Task requirements. In the article on Prometheus and OpenTelemetry resource attributes, what is the name of the separate metric that holds all resource attributes under the third approach?

Supplied passage.
===============

How Should Prometheus Handle OpenTelemetry Resource Attributes? - A UX Research Report

By Victoria Nduka | Tuesday, July 22, 2025

On May 29th, 2025, I wrapped up my mentorship with Prometheus through the Linux Foundation Mentorship Program. My project focused on understanding how Prometheus handles OpenTelemetry resource attributes and how that experience could be improved for users. My job was to conduct user research to get the user perspective on this challenge. In three months, I conducted user and stakeholder interviews, ran a survey, and analyzed the findings.

In this article, I’ll share how I conducted the research, what I uncovered and where the communities involved could go from here.

Project background

OpenTelemetry (OTel) has something called a resource attribute, which is extra information about the source of a metric, like the service, host, or environment that generated it. Prometheus, a time-series database, uses labels to identify and query metrics. If resource attributes are converted to labels, they can cause what’s known as “a cardinality explosion”, essentially creating too many unique combinations that overwhelm the system. This usually happens if the attributes change often or include a lot of unique values, like user IDs or pod names.

Currently, there are three main approaches to handling this challenge:

Map all resource attributes to labels: This creates cardinality explosion problems, especially for applications with large numbers of attributes or frequently changing attribute values.
Selective promotion: Users manually choose which resource attributes are important enough to be converted to labels in Prometheus.
Target info pattern: Put all resource attributes in a separate metric called target_info. When users need to query metrics involving specific resource attributes, they have to perform a “join” between the target info and their actual metrics.

These aren’t bad solutions technically, but they don’t make for the best user experience. So, I conducted this research to understand what the Prometheus maintainers might be missing about the user experience.

The research objectives were:

Understand how engineers currently use OpenTelemetry resource attributes with Prometheus
Identify pain points in the current integration
Discover user expectations for how resource attributes should be represented

Research approach

My research approach was a mix of qualitative and quantitative research. I started with stakeholder interviews to understand the historical context and assess how open stakeholders were to changes that might result from my research. The stakeholders I spoke to represented a range of roles, from project founders and co-founders, to long-time maintainers with historical context, and others more directly involved in the ongoing challenges around resource attribute handling.

Next, I conducted user interviews to hear directly from people actually using these tools. Finally, I followed up with a survey to reach a broader audience and validate what I heard in interviews.

Stakeholder interviews insights

I spoke to 6 stakeholders—3 from each project:

Prometheus stakeholders:

Julius Volz – Prometheus Co-founder
Beorn Rabestein – Prometheus long-time maintainer
Richard Hartmann – OpenMetrics co-founder and Prometheus maintainer

OpenTelemetry stakeholders:

Juraci Paixão Kröhling – OpenTelemetry Governance Committee member
Josh Suereth – OpenTelemetry Technical Committee member
Austin Parker – OpenTelemetry co-founder and Governance Committee member

My conversations with stakeholders brought several interesting discoveries to light:

The Prometheus and OpenTelemetry communities hadn’t always communicated well and that prevented them from collaborating early on.

===============

Records.
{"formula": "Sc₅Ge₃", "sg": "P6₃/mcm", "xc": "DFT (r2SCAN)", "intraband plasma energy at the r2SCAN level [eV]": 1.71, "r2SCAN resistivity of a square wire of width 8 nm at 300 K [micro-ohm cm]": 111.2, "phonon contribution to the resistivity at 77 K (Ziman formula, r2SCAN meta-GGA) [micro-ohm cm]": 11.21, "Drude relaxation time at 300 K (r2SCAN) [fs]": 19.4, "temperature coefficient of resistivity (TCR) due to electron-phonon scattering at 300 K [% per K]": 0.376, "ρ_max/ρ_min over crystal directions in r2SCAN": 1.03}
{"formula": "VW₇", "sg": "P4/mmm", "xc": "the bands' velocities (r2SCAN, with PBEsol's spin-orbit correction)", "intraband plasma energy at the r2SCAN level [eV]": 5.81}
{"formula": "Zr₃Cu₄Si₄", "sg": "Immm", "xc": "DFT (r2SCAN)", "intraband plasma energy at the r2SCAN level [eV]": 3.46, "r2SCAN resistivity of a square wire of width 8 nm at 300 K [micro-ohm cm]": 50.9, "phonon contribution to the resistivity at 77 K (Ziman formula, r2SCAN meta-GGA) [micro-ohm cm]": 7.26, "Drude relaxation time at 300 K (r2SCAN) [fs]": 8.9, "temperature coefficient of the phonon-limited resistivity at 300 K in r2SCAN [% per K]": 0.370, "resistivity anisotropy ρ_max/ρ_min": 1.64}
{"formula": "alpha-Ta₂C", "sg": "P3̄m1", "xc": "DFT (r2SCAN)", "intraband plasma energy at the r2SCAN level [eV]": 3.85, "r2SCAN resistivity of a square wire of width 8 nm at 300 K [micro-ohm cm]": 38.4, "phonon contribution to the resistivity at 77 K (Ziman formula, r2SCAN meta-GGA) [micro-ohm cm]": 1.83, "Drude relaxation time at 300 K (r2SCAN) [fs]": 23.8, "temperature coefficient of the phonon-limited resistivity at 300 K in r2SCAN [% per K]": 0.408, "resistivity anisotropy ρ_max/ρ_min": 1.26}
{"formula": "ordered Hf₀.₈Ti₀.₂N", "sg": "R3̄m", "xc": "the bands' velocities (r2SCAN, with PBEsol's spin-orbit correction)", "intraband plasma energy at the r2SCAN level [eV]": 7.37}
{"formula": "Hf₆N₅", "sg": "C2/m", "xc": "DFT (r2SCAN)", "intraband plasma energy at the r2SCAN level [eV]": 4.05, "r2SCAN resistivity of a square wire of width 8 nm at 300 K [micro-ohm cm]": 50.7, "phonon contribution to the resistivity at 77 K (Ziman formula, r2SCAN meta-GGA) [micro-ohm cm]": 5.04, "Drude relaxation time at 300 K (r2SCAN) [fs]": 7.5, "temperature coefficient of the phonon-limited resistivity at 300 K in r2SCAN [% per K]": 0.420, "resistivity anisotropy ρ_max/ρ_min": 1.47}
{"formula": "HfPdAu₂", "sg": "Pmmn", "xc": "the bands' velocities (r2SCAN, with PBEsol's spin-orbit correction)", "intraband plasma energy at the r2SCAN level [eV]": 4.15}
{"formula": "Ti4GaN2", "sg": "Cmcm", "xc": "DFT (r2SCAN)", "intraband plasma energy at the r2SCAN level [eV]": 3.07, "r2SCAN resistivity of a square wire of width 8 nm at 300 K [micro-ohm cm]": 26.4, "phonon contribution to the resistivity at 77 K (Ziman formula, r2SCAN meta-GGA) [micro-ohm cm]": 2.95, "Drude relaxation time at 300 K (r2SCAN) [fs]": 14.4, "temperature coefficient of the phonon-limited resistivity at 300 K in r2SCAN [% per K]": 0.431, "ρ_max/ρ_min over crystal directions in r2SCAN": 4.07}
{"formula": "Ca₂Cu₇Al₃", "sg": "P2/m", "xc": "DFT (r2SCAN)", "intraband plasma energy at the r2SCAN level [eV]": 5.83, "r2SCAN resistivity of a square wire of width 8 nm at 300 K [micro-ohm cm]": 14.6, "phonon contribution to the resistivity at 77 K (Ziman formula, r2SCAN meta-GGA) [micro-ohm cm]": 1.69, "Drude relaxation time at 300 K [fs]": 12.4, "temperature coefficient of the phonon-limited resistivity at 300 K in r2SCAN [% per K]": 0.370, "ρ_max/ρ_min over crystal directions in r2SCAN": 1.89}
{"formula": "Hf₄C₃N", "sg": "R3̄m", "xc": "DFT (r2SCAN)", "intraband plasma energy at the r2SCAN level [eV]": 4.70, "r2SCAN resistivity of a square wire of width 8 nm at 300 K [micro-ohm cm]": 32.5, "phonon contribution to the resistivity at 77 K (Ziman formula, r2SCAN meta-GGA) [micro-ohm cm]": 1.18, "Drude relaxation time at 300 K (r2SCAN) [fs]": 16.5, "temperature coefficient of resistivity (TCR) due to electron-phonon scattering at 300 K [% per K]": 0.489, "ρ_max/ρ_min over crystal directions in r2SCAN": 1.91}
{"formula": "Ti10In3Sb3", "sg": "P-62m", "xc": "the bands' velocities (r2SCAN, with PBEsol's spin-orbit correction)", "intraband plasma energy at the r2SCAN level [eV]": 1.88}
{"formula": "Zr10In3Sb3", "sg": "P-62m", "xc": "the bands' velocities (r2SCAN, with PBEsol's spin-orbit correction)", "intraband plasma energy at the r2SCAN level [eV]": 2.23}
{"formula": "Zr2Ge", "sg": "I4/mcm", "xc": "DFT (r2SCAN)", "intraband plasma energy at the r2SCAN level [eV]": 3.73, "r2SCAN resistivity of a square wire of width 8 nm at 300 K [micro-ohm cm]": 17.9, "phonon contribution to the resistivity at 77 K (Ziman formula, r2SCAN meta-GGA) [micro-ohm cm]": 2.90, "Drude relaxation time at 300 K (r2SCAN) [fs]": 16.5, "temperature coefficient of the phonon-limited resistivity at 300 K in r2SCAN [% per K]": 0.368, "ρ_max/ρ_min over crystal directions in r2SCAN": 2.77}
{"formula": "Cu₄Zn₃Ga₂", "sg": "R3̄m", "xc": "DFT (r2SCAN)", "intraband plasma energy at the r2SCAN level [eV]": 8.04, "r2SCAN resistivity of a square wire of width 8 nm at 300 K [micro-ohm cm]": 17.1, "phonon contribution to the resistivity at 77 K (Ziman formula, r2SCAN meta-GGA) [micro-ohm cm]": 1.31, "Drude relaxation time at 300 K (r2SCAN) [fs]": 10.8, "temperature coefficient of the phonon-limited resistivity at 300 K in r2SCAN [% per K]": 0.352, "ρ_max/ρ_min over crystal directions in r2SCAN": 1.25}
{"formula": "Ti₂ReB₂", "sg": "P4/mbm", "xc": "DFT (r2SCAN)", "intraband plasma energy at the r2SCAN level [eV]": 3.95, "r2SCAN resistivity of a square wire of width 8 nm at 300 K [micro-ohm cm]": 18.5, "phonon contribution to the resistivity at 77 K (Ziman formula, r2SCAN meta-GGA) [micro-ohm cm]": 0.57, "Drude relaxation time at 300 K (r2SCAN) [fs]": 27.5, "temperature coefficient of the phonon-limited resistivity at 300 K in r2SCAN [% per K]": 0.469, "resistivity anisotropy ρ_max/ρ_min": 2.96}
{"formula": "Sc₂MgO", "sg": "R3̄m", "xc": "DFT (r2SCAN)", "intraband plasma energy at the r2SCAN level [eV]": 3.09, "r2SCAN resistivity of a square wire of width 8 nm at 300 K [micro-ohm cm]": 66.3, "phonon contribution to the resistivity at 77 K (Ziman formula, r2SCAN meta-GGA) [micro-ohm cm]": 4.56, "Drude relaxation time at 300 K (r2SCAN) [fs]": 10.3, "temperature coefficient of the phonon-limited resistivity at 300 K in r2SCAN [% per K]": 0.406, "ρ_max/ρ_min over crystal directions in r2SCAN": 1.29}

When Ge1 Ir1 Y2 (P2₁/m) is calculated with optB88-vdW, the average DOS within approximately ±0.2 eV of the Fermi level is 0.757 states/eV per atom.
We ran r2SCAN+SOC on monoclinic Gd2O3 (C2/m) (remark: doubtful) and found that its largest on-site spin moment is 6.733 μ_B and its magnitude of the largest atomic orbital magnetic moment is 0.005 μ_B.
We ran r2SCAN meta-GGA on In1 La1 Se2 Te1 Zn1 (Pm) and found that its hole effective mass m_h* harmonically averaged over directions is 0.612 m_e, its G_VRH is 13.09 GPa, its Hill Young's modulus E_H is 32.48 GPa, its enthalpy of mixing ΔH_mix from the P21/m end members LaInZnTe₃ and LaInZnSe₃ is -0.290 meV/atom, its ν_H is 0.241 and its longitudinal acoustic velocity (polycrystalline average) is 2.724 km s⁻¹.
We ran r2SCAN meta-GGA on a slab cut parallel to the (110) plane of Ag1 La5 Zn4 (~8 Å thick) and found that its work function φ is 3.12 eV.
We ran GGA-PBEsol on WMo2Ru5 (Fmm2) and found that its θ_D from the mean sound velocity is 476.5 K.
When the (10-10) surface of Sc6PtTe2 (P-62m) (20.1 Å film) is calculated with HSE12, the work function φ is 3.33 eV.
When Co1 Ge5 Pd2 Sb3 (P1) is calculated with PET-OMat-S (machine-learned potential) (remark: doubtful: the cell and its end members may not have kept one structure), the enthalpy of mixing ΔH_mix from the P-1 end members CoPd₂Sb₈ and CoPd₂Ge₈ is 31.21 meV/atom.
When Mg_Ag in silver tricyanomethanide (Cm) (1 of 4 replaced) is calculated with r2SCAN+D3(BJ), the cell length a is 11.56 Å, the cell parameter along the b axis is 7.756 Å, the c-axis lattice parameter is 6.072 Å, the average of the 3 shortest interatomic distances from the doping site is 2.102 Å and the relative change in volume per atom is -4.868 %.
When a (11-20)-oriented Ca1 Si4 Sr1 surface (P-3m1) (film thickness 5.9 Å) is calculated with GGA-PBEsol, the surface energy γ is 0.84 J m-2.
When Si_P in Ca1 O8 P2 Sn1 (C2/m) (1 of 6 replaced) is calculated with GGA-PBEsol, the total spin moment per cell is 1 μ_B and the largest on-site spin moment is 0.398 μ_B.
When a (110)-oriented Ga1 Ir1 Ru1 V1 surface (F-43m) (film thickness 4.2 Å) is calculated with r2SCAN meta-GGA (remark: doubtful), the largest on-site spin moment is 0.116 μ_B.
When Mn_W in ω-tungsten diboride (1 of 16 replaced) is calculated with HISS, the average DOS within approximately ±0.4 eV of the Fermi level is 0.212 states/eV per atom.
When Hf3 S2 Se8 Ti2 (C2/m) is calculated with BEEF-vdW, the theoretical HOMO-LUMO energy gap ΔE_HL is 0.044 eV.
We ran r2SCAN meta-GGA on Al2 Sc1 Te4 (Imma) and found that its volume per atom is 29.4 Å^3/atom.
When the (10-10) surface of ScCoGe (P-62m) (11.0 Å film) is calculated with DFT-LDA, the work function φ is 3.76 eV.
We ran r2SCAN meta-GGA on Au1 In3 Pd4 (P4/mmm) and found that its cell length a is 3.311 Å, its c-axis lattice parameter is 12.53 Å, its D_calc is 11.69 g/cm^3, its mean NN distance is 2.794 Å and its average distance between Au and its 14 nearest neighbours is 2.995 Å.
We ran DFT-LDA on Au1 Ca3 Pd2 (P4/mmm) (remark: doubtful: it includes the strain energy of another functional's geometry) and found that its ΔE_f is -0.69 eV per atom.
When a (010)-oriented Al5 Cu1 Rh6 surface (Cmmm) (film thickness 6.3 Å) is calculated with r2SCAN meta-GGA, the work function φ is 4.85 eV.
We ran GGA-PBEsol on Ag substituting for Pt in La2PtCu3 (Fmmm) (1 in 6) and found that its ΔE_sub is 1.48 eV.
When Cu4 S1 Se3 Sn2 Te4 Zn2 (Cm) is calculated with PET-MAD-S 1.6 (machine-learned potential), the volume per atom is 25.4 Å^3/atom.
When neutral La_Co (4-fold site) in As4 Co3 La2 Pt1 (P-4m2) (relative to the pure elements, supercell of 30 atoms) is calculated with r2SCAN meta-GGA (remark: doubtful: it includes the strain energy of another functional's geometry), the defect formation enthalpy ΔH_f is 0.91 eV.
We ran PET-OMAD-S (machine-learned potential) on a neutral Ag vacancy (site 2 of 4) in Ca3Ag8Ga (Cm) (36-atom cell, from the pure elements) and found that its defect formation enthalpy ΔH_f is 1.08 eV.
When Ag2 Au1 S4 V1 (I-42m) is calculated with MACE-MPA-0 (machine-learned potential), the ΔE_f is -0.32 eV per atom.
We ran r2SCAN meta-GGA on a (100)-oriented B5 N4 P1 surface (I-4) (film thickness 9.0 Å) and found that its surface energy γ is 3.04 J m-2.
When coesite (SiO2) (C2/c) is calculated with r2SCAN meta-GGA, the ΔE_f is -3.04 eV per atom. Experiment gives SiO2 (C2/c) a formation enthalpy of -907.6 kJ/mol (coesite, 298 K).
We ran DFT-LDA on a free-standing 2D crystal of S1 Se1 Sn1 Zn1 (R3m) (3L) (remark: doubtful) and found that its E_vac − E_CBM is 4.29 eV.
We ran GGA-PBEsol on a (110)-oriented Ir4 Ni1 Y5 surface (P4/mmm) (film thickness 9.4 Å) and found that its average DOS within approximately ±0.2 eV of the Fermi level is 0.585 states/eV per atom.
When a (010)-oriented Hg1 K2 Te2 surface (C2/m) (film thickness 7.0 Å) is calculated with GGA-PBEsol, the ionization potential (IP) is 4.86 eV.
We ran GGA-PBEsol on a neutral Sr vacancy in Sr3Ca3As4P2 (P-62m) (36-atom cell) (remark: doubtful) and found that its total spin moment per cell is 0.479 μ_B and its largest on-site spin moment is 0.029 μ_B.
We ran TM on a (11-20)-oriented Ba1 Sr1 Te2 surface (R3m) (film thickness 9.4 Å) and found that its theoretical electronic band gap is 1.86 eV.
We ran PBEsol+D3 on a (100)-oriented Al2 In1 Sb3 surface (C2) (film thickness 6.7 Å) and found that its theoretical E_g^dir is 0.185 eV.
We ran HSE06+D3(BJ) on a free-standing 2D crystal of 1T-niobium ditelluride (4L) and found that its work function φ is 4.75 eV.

===============

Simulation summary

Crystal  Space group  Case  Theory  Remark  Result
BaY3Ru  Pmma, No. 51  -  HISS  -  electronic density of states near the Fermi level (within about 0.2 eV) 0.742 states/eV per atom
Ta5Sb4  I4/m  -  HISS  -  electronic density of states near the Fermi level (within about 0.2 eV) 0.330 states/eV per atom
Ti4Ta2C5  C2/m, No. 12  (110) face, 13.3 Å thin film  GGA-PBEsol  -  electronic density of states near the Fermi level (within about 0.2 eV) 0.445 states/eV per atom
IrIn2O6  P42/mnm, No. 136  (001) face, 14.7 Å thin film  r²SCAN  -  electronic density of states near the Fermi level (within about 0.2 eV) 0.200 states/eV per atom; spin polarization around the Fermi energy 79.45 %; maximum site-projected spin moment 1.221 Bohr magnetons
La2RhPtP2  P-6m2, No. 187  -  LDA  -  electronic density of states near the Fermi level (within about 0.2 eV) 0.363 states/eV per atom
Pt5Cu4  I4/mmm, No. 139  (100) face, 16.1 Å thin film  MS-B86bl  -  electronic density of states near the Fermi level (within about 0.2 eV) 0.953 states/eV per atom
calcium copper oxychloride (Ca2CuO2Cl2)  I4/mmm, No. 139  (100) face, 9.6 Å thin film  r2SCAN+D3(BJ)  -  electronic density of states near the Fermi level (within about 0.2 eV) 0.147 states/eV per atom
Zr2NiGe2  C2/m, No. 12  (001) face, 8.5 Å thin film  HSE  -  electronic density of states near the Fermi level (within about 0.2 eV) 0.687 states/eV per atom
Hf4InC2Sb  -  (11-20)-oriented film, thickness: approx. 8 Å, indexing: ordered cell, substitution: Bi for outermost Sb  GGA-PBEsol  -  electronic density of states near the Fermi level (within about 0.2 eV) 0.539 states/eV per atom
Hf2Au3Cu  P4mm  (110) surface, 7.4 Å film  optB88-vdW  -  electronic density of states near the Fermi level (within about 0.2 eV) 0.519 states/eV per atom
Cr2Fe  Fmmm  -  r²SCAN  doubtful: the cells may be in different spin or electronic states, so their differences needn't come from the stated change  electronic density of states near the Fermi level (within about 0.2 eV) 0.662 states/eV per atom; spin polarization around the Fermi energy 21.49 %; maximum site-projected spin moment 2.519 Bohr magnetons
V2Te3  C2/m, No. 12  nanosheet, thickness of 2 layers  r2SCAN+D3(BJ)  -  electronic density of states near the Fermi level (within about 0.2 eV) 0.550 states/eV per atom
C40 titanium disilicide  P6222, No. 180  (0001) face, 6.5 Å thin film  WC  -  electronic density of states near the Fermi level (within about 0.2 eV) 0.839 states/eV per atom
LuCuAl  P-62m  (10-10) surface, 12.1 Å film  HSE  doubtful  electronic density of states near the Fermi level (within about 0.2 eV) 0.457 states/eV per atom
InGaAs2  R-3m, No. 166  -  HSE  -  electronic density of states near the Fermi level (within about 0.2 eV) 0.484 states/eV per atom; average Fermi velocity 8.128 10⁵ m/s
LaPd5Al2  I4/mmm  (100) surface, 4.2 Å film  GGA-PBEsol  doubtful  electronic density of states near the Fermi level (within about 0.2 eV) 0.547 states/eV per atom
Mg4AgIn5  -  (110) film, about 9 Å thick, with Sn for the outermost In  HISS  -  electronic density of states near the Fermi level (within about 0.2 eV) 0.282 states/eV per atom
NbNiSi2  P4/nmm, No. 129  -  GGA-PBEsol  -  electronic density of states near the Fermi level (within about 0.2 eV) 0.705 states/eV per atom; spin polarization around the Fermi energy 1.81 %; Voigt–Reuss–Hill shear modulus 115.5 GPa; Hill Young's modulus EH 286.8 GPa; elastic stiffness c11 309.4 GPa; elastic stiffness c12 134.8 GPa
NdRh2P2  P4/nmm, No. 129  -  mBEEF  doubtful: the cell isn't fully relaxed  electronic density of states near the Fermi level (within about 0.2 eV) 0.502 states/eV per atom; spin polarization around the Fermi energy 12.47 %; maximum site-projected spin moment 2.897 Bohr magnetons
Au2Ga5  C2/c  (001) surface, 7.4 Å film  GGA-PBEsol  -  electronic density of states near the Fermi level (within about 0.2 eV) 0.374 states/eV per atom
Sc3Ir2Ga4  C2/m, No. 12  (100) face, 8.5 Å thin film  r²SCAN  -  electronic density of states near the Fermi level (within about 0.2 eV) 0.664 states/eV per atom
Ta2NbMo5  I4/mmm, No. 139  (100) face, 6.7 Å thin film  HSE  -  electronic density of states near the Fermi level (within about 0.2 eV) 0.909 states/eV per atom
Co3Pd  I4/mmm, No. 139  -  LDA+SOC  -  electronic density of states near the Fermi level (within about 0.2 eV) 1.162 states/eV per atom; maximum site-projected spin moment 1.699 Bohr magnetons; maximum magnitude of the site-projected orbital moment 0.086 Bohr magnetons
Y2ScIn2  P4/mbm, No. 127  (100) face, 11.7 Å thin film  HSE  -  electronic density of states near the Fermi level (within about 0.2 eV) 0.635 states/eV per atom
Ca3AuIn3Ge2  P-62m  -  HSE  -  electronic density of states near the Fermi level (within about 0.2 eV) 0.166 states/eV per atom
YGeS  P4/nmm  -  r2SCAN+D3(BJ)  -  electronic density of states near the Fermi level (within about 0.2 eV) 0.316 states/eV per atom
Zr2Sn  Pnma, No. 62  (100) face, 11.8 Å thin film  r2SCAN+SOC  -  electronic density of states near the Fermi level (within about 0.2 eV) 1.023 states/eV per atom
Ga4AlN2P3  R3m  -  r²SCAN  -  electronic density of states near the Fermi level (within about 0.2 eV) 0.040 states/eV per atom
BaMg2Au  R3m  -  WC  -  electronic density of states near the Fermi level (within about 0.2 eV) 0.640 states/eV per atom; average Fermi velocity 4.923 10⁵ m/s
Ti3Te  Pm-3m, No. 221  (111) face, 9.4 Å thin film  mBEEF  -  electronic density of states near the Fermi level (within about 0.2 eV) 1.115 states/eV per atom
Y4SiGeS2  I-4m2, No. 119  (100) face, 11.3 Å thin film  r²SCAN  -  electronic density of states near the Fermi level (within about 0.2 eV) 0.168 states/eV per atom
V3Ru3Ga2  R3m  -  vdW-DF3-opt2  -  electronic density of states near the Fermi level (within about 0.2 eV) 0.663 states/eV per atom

===============

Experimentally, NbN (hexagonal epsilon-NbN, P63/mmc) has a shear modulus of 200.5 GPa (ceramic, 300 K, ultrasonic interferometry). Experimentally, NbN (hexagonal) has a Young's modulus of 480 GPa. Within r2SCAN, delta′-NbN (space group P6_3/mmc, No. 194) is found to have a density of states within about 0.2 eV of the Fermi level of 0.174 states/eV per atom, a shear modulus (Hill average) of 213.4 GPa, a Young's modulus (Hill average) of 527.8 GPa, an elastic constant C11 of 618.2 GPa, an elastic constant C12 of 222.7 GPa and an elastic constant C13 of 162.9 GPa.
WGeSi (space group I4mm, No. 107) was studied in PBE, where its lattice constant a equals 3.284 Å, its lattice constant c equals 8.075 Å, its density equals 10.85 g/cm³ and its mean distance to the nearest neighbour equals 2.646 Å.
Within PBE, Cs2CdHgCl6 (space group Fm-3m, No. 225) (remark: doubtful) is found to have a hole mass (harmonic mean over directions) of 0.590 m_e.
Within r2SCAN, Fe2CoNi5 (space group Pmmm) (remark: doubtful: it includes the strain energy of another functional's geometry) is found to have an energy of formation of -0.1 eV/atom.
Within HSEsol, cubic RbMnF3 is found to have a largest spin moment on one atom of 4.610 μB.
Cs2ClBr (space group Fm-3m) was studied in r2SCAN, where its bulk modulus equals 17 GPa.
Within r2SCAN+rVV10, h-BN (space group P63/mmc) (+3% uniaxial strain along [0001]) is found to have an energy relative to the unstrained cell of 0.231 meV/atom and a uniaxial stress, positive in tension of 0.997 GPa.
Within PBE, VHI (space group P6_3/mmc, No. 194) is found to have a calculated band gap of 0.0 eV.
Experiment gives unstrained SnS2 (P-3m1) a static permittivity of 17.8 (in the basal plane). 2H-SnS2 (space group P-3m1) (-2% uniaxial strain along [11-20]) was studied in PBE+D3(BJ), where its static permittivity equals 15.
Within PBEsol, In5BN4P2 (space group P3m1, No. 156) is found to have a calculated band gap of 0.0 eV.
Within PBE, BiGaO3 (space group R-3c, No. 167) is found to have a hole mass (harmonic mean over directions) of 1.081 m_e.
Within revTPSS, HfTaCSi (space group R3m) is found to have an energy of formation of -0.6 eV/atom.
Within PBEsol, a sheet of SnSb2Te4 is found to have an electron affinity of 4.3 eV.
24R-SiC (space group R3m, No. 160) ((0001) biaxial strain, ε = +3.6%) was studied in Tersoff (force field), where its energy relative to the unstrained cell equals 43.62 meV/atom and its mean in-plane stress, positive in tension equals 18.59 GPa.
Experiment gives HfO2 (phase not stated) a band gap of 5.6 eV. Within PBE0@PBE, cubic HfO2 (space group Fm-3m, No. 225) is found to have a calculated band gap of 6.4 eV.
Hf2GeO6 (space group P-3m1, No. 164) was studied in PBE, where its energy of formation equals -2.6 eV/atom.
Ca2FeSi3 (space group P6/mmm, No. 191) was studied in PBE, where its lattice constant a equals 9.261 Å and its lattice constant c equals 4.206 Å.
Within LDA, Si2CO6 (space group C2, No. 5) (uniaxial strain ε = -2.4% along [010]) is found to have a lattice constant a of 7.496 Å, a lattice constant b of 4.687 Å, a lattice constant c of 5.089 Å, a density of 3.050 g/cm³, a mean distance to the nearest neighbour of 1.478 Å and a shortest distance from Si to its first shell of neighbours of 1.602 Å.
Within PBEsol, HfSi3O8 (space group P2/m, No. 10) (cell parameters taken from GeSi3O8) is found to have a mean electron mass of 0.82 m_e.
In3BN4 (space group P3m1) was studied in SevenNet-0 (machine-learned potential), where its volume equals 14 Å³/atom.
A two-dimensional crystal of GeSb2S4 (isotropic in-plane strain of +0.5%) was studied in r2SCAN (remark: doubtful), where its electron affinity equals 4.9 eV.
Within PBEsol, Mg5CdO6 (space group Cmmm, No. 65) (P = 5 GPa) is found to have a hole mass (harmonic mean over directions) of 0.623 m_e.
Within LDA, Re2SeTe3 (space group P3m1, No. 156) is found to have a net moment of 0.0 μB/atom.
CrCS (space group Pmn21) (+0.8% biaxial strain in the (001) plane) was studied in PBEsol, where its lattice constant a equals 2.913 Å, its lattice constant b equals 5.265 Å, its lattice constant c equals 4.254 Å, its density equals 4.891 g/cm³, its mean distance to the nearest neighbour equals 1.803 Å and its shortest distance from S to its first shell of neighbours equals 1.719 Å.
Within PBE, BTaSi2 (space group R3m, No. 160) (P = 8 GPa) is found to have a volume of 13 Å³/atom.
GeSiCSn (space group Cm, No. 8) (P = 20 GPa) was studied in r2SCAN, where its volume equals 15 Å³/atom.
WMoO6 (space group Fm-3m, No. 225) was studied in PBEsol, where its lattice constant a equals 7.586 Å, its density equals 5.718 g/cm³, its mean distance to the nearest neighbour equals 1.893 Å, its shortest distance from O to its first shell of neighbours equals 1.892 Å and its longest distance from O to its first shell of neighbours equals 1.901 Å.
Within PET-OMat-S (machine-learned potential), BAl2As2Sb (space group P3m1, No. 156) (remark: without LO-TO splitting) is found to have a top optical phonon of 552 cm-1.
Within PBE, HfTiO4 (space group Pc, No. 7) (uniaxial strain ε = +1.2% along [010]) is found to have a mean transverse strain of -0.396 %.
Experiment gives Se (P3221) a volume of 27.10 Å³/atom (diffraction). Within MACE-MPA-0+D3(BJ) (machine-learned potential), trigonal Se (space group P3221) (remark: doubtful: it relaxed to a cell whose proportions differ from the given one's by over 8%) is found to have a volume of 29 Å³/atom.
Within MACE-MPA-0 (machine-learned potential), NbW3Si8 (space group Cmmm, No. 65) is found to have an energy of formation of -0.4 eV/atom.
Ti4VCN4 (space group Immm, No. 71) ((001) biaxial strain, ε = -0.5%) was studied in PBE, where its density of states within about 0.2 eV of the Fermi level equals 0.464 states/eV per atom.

===============

Output. target_info